Saturday, October 24, 2015

I didn't think so before, but, I found that I dig Bram Stoker

"I heard a heavy step approaching behind the great door, and saw through the chinks the gleam of a coming light. Then there was the sound of rattling chains and the clanking of massive bolts drawn back. A key was turned with the loud grating noise of long disuse, and the great door swung back.  Within, stood a tall old man, clean shaven save for a long white moustache, and clad in black from head to foot, without a single speck of colour about him anywhere. He held in his hand an antique silver lamp, in which the flame burned without a chimney or globe of any kind, throwing long quivering shadows as it flickered in the draught of the open door. The old man motioned me in with his right hand with a courtly gesture, saying in excellent English, but with a strange intonation.
"Welcome to my house! Enter freely and of your own free will!""  Bram Stoker from Dracula

An Irishman, Bram Stoker was a talented fellow.  He had begun his adult career as a office worker for a local government.  But finding that mind numbing, he strove for more creative freedom.  So, his creative fire burned in the fashion of a writer.  His many tales came out and were perhaps less beloved as mostly respected.  Movies have been made of his works, and deservedly.

Born in Clontarf, Ireland
Died in London, England

Dracula his most famous tale is perhaps one of the most excitingly dark tales he wrote.  The movies made from his literary creations never quite arrived at his achievement, until Bram Stoker's Dracula, which is a shade off of perfect.  In book, comic and movie form you can pursue this work.
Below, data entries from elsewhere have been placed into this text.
Crystal & Space group & Functional & Remark & Formation energy per atom [eV per atom] \\
\hline
tetragonal Au1 Nb1 Ti1 & P4/nmm & rMS-RPBEl & doubtful: it includes the strain energy of another functional's geometry & -0.35 \\
cubic Mg1 Rh1 Zn1 Zr1 & F-43m & PBEsol & - & -0.45 \\
monoclinic Ag2 Hf1 S2 Te1 & C2/m & HSE06 & - & -0.79 \\
tetragonal Mn1 Mo1 Ta2 & P4/mmm & r2SCAN & - & -0.11 \\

DFT results

Formula & Space group & Case & expt. & Theory & Remark & Result \\
\hline
SnSi2 (tin silicide) & Cm, monoclinic & in the unit cell of GeSi2 & - & DFT (PBEsol) & doubtful & near-Fermi-level density of states (DOS, window half-width ≈ 0.4 eV) 0.099 states/eV per atom \\
rock salt zirconium(III) nitride & - & (001)-plane biaxial strain: +2.4%, cell clamped out of plane & - & DFT (PBEsol) & - & near-Fermi-level density of states (DOS, window half-width ≈ 0.2 eV) 0.344 states/eV per atom; Fermi velocity averaged over the Fermi surface 9.819 10⁵ m/s; E_strain 26.72 meV/atom; average in-plane stress (tensile positive) 14.33 GPa \\
ZrWN2 (zirconium tungsten nitride) & P-3m1, trigonal & - & - & PW91 & - & calculated band gap 0.0 eV \\
germanium(II) selenide (GeSe) & - & freestanding sheet, uniaxial strain of +6% parallel to the shortest primitive vector & - & HSE06@PBE & - & electron affinity 3.6 eV \\
Y3AlN4 (yttrium aluminum nitride) & R-3m, rhombohedral & - & - & SevenNet-0 (machine-learned potential) & - & cell volume per atom 13 Å³ per atom \\
Rb4PtPdF12 (rubidium platinum palladium fluoride) & R-3m, rhombohedral & (0001)-plane biaxial strain: -2.4%, cell clamped out of plane & - & rev-vdW-DF2 & - & calculated band gap 1.6 eV \\
ordered GeS0.5Te0.5 & P4/mmm, tetragonal & - & - & SevenNet-l3i5 (machine-learned potential) & - & cell volume per atom 24 Å³ per atom \\
ZrWO5 & I4mm & - & - & DFT (PBE) & - & calculated minimum direct band gap 1.416 eV \\
Ba3Al2Si2 (barium aluminum silicide) & Immm, orthorhombic & biaxially strained by -3% in the (100) plane & unstrained Ba3Al2Si2 (Immm): volume = 29.86 Å³/atom (diffraction) & DFT (PBEsol) & - & cell volume per atom 29 Å³ per atom \\
cadmium aluminum oxide (CdAl2O4) & I-4, tetragonal & pressurized to 4 GPa & - & DFT (PBEsol) & - & average electron effective mass 0.36 m_0 \\
Hf2TiMoN4 (hafnium titanium molybdenum nitride) & P4mm, tetragonal & - & - & PET-OMAD-S (machine-learned potential) & - & cell volume per atom 11 Å³ per atom \\
intermetallic LiMg2Ag & Fm-3m, cubic & - & - & PBE+D3(BJ) & - & ΔH_f -0.2 eV/atom \\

{"formula": "B8 BeSe", "xc": "r2SCAN", "net magnetic moment [μB/atom]": 0.00}
{"formula": "Ba2SiH", "sg": "Pmn21, No. 31", "xc": "r2SCAN", "net magnetic moment [μB/atom]": 0.00}
{"formula": "Ti2B2N", "sg": "R-3m", "xc": "PBE", "net magnetic moment [μB/atom]": 0.00}
{"formula": "CeOs2B2", "sg": "Fddd, No. 70", "xc": "r2SCAN", "net magnetic moment [μB/atom]": 0.09}
{"formula": "CdAlCl4", "sg": "R-3", "xc": "r2SCAN+D4", "net magnetic moment [μB/atom]": 0.00}
{"formula": "Rb2CoCrO4", "sg": "I-4, No. 82", "xc": "PBE", "net magnetic moment [μB/atom]": 0.12}
{"formula": "LaBiO2Cl2", "sg": "P4/nmm, No. 129", "xc": "r2SCANh", "net magnetic moment [μB/atom]": 0.00}
{"formula": "NaCl-type ZrS", "xc": "r2SCAN+rVV10", "net magnetic moment [μB/atom]": 0.00}
{"formula": "Ca3CrSbO3", "sg": "P63/m, No. 176", "xc": "r2SCAN+rVV10", "net magnetic moment [μB/atom]": 0.00}
{"formula": "V2NiSb2", "sg": "P-6m2", "xc": "r2SCAN+rVV10", "net magnetic moment [μB/atom]": 0.00}
{"formula": "LaCoGe", "sg": "P4/nmm", "xc": "PBE", "net magnetic moment [μB/atom]": 0.14}
{"formula": "Pb3Zn3WO6(PO4)2", "sg": "P321, No. 150", "xc": "r2SCAN+rVV10", "net magnetic moment [μB/atom]": 0.00}
{"formula": "cubic perovskite KMnCl3", "xc": "r2SCAN+rVV10", "net magnetic moment [μB/atom]": 0.00}
{"formula": "CrSbTe", "sg": "P213", "xc": "PBE", "net magnetic moment [μB/atom]": 1.00}
{"formula": "RbIO3", "sg": "R3m, No. 160", "xc": "r2SCAN+rVV10", "net magnetic moment [μB/atom]": 0.00}
{"formula": "ZnAlF5", "sg": "Immm, No. 71", "xc": "r2SCAN0", "net magnetic moment [μB/atom]": 0.00}
{"formula": "MnGeN2", "sg": "Pna21", "xc": "r2SCAN", "net magnetic moment [μB/atom]": 0.00}
{"formula": "Rb2NiAs2", "sg": "Cmcm, No. 63", "xc": "r2SCAN", "net magnetic moment [μB/atom]": 0.11}
{"formula": "C2H2N3Cl", "sg": "P21, No. 4", "xc": "r2SCAN+D4", "net magnetic moment [μB/atom]": 0.00}
{"formula": "Ni3Sb2S2", "sg": "R-3c, No. 167", "xc": "r2SCAN", "net magnetic moment [μB/atom]": 0.00}
{"formula": "KGaS2", "sg": "I-42d, No. 122", "xc": "r2SCAN", "net magnetic moment [μB/atom]": 0.00}
{"formula": "Gd3InN", "sg": "Pm-3m, No. 221", "xc": "PBE", "net magnetic moment [μB/atom]": 0.00}
{"formula": "TlLuSn2S4", "sg": "Cmmm", "xc": "r2SCAN+rVV10", "net magnetic moment [μB/atom]": 0.00}
{"formula": "SrTiF6", "sg": "P-31c", "xc": "r2SCAN+U", "net magnetic moment [μB/atom]": 0.00}
{"formula": "Zr2Ge", "sg": "I4/mcm, No. 140", "xc": "r2SCAN", "net magnetic moment [μB/atom]": 0.00}
{"formula": "AgSc2SbTe2", "sg": "P3m1, No. 156", "xc": "PBE", "net magnetic moment [μB/atom]": 0.00}
{"formula": "Ti2CO", "sg": "C2/m, No. 12", "xc": "r2SCAN", "net magnetic moment [μB/atom]": 0.00}
{"formula": "ScAsO4", "sg": "Cmcm, No. 63", "xc": "r2SCAN", "net magnetic moment [μB/atom]": 0.00}
{"formula": "VPO3", "sg": "P-31c, No. 163", "xc": "r2SCAN+U", "net magnetic moment [μB/atom]": 0.60}
{"formula": "RbGd2AuO5", "sg": "P4/mbm, No. 127", "xc": "PBE", "net magnetic moment [μB/atom]": 0.00}
{"formula": "CsSnCl3", "sg": "R3c, No. 161", "xc": "r2SCAN+rVV10", "net magnetic moment [μB/atom]": 0.00}
{"formula": "Fe2V2O7", "sg": "C2/m, No. 12", "xc": "PBE", "net magnetic moment [μB/atom]": 0.73}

Formula; Symmetry; Case; Method; Remark; Substitution energy [eV]
Li2ThTl2S4; C2/m, #12; Bi_S defect (next to 1 Li), substitution level 1/16; PBEsol; -; 3.33
InGa2P3; Pm, #6; Te_P defect (site 6 of 6), substitution level 1/12; PBEsol; doubtful; 1.12
Mn2B (dimanganese boride); I4/mcm, #140; vanadium at the manganese position, substitution level 1/16; SevenNet-l3i5 (machine-learned potential); -; -0.29
Sr2Ti2Sb2OF2; I4/mmm, #139; S_Sb defect, substitution level 1/8; SevenNet-l3i5 (machine-learned potential); -; -1.24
Simulation summary

| Compound | Case | Theory | Remark | Result |
|---|---|---|---|---|
| a-SiO$_2$ (4.1 OH/nm²) | reaction [CH3O3S]* + Mo(CO)6 → [CH3O3S]Mo(CO)5* + CO at a full inhibitor layer of methanesulfonic acid (bound by MeSO3H + OH* → CH3SO3* + H2O; 3.4 per nm²), in-plane cell area 1.45 nm² | r2SCAN+rVV10 | one patch of a glass that a learned potential made; the slab has a lower form | reacting Mo-O distance at the transition state 2.84 angstrom; reacting Mo-C distance at the transition state 2.93 angstrom |
| a-Al$_2$O$_3$ (7.2 OH/nm²) | reaction [C6H5O]* + MoO2Cl2 → Cl* + [C6H5O]MoO2Cl at a full inhibitor layer of phenol (bound by phenol + OH* → C6H5O* + H2O; 3.6 per nm²), less one molecule per cell,, in-plane cell area 1.11 nm² | r2SCAN+rVV10 | one patch of a glass that a learned potential made; the slab has a lower form | reacting Mo-O distance at the transition state 2.15 angstrom; reacting Cl-Al distance at the transition state 2.91 angstrom; reacting Mo-Cl distance at the transition state 2.41 angstrom; reacting O-Al distance at the transition state 1.87 angstrom |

First-principles data

crystal  symmetry  system  method  remark  EA [eV]
InGeS3  P-31m  2D slab, 2-layer  HISS  -  4.3
CdZn3O4(100)  I-42m  t_film = 7.0 Å  DFT-HSE06  -  5.6
Cs2CaI4(100)  I4/mmm  t_film = 9.1 Å  DFT-r2SCAN  -  1.4
Zr3S5Te  -  2D slab  optB88-vdW  doubtful  5.3
Cs2Se  Fdd2  (010) surface, 9.6 Å film  DFT-HSE06  -  0.8
magnesium iodide  R-3m  2D slab, 2-layer  DFT (LDA)  -  3.4
La2OS2  Cmc21  (010) surface, 7.6 Å film  MVS  -  2.4
Hf2SeTe3  Pm  sheet, 1 layer  HISS  doubtful  4.7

DFT results

Q: What does r2SCAN+rVV10 shifted to the HSE06 gap give for C15H12O2S in P-1?
A: The n_∞ is 1.88, the optical permittivity ε_opt is 3.52, the real part of the complex refractive index at 589 nm is 1.96, the double refraction at long wavelengths is 0.487, the optical anisotropy Δn (589 nm) is 0.605 and the Abbe no. is 13.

Simulation summary

formula; space group; functional; result
ordered MgS0.2Se0.8; Immm, No. 71; r2SCAN; volume 19.8 Å³/atom
NbRuAs; F-43m, No. 216; HSE06; calculated smallest direct gap 2.520 eV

crystal, case, functional, remark, initial-state chemical shift of the Zn 1s binding energy from its mean in the defect-free film [eV], initial-state Zn 1s core-level shift (CLS) from the same atom's binding energy in the pristine structure [eV]
amorphous InGaZnO4 of low density (5.24 g/cm³), "Zn atom (bonded to 5 O; 3.65 Å from the defect) at an O vacancy (charge 0; the missing O was bonded to 2 Ga and 2 Zn; nearest metals Ga at 1.5 Å, Ga at 1.6 Å, Zn at 2.5 Å, Zn at 3.3 Å and Zn at 3.6 Å)", DFT-r2SCAN, not checked against measurements; a learned potential made the glass; with the core hole its sign may differ, -0.53, -0.20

{"formula": "hafnium nickel sulfide HfNi₄S₄", "sg": "I4̄2m", "xc": "TASK", "calculated band gap [eV]": 0.00}
{"formula": "titanium niobium aluminum carbide TiNbAlC", "sg": "P3̄m1", "case": "P-3m1 order with 17% unlike pairs", "xc": "r2SCAN meta-GGA", "density [g/cm³]": 5.260, "mean distance to the nearest neighbour [Å]": 2.323, "lattice constant a [Å]": 3.072, "lattice constant c [Å]": 27.78}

“Friend John, forgive me if I pain. I showed not my feeling to others when it would wound, but only to you, my old friend, whom I can trust. If you could have looked into my very heart then when I want to laugh; if you could have done so when the laugh arrived; if you could do so now, when King Laugh have pack up his crown, and all that is to him — for he go far, far away from me, and for a long, long time — maybe you would perhaps pity me the most of all.”   I was touched by the tenderness of his tone, and asked why.
“Because I know!”  Bram Stoker



Of course Bram Stoker wrote more than Dracula, so search for all of his works.  Some have more quality than others.  I've really found a deep affection for the narrative voice in his works, so that even when I am not moved, I still find worth and entertainment.